Repeat precisely the span of lines below that opens with the line containing "DFT results" and closes with the line containing "RbLiTeCl6 (P312, No.", both included.

▬▬▬▬▬▬▬▬▬▬

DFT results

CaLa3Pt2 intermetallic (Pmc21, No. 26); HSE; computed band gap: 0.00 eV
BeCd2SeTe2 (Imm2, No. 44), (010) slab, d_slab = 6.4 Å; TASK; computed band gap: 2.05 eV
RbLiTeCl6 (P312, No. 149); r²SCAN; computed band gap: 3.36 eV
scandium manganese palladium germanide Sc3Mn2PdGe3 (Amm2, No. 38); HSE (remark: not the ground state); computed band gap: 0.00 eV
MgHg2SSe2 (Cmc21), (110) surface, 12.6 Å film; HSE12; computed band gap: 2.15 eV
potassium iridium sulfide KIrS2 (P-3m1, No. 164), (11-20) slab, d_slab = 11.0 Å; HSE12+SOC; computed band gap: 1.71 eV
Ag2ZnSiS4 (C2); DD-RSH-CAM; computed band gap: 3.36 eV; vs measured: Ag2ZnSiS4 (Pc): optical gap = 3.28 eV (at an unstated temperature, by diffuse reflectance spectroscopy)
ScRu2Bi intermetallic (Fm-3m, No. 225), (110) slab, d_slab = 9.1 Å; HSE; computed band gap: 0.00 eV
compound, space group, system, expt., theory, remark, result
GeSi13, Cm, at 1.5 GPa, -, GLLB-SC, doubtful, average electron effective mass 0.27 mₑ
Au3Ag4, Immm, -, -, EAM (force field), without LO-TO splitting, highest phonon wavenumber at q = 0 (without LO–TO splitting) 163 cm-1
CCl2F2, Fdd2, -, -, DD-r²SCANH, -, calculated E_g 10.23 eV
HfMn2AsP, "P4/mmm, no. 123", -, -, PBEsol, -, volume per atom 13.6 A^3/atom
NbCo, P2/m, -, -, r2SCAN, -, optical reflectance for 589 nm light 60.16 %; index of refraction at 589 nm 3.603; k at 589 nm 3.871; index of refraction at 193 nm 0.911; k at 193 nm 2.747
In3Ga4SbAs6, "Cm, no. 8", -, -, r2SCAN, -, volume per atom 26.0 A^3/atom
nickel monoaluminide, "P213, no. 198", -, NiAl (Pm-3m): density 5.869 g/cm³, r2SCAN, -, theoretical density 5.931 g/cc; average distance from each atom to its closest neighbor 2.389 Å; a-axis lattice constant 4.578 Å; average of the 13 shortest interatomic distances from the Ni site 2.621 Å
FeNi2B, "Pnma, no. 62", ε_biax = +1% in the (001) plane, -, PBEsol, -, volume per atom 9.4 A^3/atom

▬▬▬▬▬▬▬▬▬▬

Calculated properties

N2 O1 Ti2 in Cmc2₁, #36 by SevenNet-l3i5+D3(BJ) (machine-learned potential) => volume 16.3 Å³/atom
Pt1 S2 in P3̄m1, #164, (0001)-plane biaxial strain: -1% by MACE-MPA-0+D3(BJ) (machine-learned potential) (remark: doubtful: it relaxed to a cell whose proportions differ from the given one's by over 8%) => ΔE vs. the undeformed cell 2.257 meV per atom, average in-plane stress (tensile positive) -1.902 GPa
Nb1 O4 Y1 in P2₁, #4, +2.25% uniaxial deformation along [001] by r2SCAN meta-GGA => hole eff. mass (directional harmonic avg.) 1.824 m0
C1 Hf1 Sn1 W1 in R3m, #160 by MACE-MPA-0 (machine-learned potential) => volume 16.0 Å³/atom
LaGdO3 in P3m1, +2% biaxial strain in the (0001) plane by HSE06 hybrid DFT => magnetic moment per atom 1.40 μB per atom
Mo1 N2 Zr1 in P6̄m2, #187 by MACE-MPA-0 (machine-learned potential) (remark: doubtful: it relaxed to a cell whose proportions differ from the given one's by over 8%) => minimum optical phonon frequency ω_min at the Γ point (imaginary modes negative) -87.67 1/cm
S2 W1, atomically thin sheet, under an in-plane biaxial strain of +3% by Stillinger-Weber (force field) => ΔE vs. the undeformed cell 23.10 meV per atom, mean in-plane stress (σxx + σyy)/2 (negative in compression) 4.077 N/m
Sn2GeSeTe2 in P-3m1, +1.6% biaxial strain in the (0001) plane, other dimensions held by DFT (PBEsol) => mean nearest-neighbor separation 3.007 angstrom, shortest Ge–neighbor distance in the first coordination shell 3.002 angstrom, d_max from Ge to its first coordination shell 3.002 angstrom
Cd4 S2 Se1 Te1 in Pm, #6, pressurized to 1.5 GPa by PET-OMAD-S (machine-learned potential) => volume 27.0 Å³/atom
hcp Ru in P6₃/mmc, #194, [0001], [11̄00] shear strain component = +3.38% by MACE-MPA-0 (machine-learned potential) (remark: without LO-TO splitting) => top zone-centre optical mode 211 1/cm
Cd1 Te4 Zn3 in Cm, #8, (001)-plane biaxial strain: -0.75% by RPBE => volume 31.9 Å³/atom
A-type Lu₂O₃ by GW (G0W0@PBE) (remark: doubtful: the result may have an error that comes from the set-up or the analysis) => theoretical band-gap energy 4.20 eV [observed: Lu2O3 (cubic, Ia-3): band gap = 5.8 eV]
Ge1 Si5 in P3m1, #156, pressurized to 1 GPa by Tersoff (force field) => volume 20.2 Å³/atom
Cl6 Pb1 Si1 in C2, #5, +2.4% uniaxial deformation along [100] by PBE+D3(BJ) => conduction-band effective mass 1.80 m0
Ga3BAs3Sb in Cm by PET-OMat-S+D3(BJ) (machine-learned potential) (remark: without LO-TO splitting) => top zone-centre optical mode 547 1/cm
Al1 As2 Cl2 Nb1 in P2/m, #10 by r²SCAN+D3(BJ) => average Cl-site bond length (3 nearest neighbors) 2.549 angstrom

▬▬▬▬▬▬▬▬▬▬

Answer to the problem:
DFT results

CaLa3Pt2 intermetallic (Pmc21, No. 26); HSE; computed band gap: 0.00 eV
BeCd2SeTe2 (Imm2, No. 44), (010) slab, d_slab = 6.4 Å; TASK; computed band gap: 2.05 eV
RbLiTeCl6 (P312, No. 149); r²SCAN; computed band gap: 3.36 eV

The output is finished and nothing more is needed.